Landon Zakheim
A veteran of both the Sundance Film Festival as well as Sundance Institute’s Feature Film Program, accomplished short filmmaker Moon Molson marks his return to the Festival this year with the world premiere of Crazy Beats Strong Every Time. This hefty character study follows a night in the life of an African-American twenty-something suddenly saddled with the burden of dealing with his deadbeat stepfather who has abruptly come back into his life by way of passing out drunk in the hallway of their housing project. Molson credits the inspiration for the subject matter “from some of the people I grew up with.” One of them was an African-American child from the projects who had a brilliant stepfather, originally from Africa; he also happened to be an alcoholic. “Although his stepfather wasn’t the stereotypical abusive drunk—in fact, he was a gentle soul that read voraciously and spoke multiple languages—let’s just say that when he drank, things happened,” Molson recalls. Anchoring Shorts Program III, Moon has infused an elegant narrative with a strong command of storytelling and environment, supplemented by substantial production value and captivating performances bound to engage audience attention.
Molson’s first encounter with the Festival was in 2007 when his debut short Pop Foul, currently available to view on the Youtube Screening Room as a “Sundance Classic,” made an early stop in Park City on its festival tour. “I remember the Sundance audience being the most enthusiastic and engaged audience I have ever encountered at any film festival,” Molson recalls. “All my screenings were sold out and nearly the entire audience at every screening stayed for the Q&A. Sundance seemed like a festival at which the audiences were as excited to see short films as they were to see the features.” Completed while Molson was enrolled in Columbia University’s graduate film production program, Pop Foul impressed the short film programmers with its uncompromising depiction of simmering adolescent emotional turmoil that skillfully built to a devastating conclusion and earned the up-and-coming director a place on Filmmaker Magazine’s “25 Faces to Watch“ list that year.

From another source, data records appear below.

Properties predicted by machine learning for possibly hypothetical materials (not first-principles results).

- bromine in nickel at 400 K: ML-r2SCAN meta-GGA segregation free energy at grain boundaries (ΔF_seg) -1.31 eV
- rhodium in nickel at 700 K: ML-r2SCAN meta-GGA segregation free energy at grain boundaries (ΔF_seg) -0.25 eV
- gold in iridium at 650 K: ML-r2SCAN meta-GGA segregation free energy at grain boundaries (ΔF_seg) -0.70 eV
- Sr in Ru at 750 K: ML-r2SCAN meta-GGA segregation free energy at grain boundaries (ΔF_seg) -1.65 eV
- indium in silver at 600 K: ML-r2SCAN meta-GGA segregation free energy at grain boundaries (ΔF_seg) -0.12 eV
- Sr in Cu at 500 K: ML-r2SCAN meta-GGA segregation free energy at grain boundaries (ΔF_seg) -1.98 eV
- tellurium in copper at 700 K: ML-r2SCAN meta-GGA segregation free energy at grain boundaries (ΔF_seg) -0.93 eV
- arsenic in tungsten at 450 K: ML-r2SCAN meta-GGA segregation free energy at grain boundaries (ΔF_seg) -1.90 eV
- O in Cu at 650 K: ML-r2SCAN meta-GGA segregation free energy at grain boundaries (ΔF_seg) -0.83 eV
- nitrogen in copper at 400 K: ML-r2SCAN meta-GGA segregation free energy at grain boundaries (ΔF_seg) -0.68 eV
- silicon in nickel at 550 K: ML-r2SCAN meta-GGA segregation free energy at grain boundaries (ΔF_seg) -0.41 eV
- Ca in Ir at 900 K: ML-r2SCAN meta-GGA segregation free energy at grain boundaries (ΔF_seg) -1.46 eV
- nitrogen in platinum at 850 K: ML-r2SCAN meta-GGA segregation free energy at grain boundaries (ΔF_seg) -0.32 eV
- mercury in silver at 550 K: ML-r2SCAN meta-GGA segregation free energy at grain boundaries (ΔF_seg) -0.14 eV
- manganese in iridium at 850 K: ML-r2SCAN meta-GGA segregation free energy at grain boundaries (ΔF_seg) -0.14 eV
- phosphorus in cobalt at 600 K: ML-r2SCAN meta-GGA segregation free energy at grain boundaries (ΔF_seg) -0.87 eV
- lanthanum in molybdenum at 500 K: ML-r2SCAN meta-GGA segregation free energy at grain boundaries (ΔF_seg) -2.16 eV
- Ba in Al at 450 K: ML-r2SCAN meta-GGA segregation free energy at grain boundaries (ΔF_seg) -2.26 eV
- iron in tungsten at 400 K: ML-r2SCAN meta-GGA segregation free energy at grain boundaries (ΔF_seg) -0.96 eV
- Te in hcp Co at 650 K: ML-r2SCAN meta-GGA segregation free energy at grain boundaries (ΔF_seg) -0.76 eV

The short went on to play over 100 international film festivals, racking up a multitude of prizes.
The following January, Molson participated in the 2008 Sundance Institute’s Screenwriters Lab to cultivate his feature-length script Meadowlandz, from which the short Crazy Beats Strong Every Time was eventually adapted. The filmmaker found the nurturing experience of the Lab to be “in a word: incredible!,” Molson says. “There’s nothing more like heaven than for you, as a fledgling screenwriter, to be able to go ‘kick it’ at a mountain resort with a bunch of super-talented professional screenwriters—some even Oscar winners—who have all come there to help you workshop your little half-crappy script into something decent. I just wish I could do it again.”
He further developed the project when he was invited to the Directors Lab that summer. While there, he worked with actors E.J. Bonilla, Shawn T. Andrew, and Anthony Gaskins, whom he ultimately placed in the completed short. The remaining actors, including lead Dante E. Clark, came courtesy of Liz Ortiz-Mackes at Casting Solutions, the same company used to cast Pop Foul. After workshopping his script at the Labs and receiving several fellowships for his finished draft, Molson and his team made efforts to get the film made, but initial attempts to fund the project left them frustrated: “Back then, I thought that armed with a decent short film and a strong feature script, I could get an independent film financed; I don’t think that anymore,” Molson laments.
Not one to let the system beat him down, Molson turned to the short form once again. But constructing a new short was not without its obstacles. “Money was the biggest challenge I faced,” he acknowledges. “I simply didn’t have enough funds to make this film,” Molson says. He went into production anyway. “I then immediately got hit with L&D (loss and damage) fees so terrible that they decimated nearly a quarter of my budget and stalled production for months. This happened more than once.” After putting together a successful Kickstarter campaign, Molson was able to charge back into production in time to get a cut to the Festival’s shorts programmers.
Since receiving his acceptance to the Festival, Molson and his team have been hard at work putting the piece through the always-grueling post-production process. He is particularly excited about the sound design and mix, recently completed by those giants of movie magic Skywalker Sound, just in time for its Festival debut. As in 2007, Molson is just as anxious to see the finished film on the big screen with a Festival audience. And while he still plans to make Meadowlandz a reality, next up for Molson is “finding a real job,” he says. “Not kidding. After that film school charade, I have some scary student loans to pay.”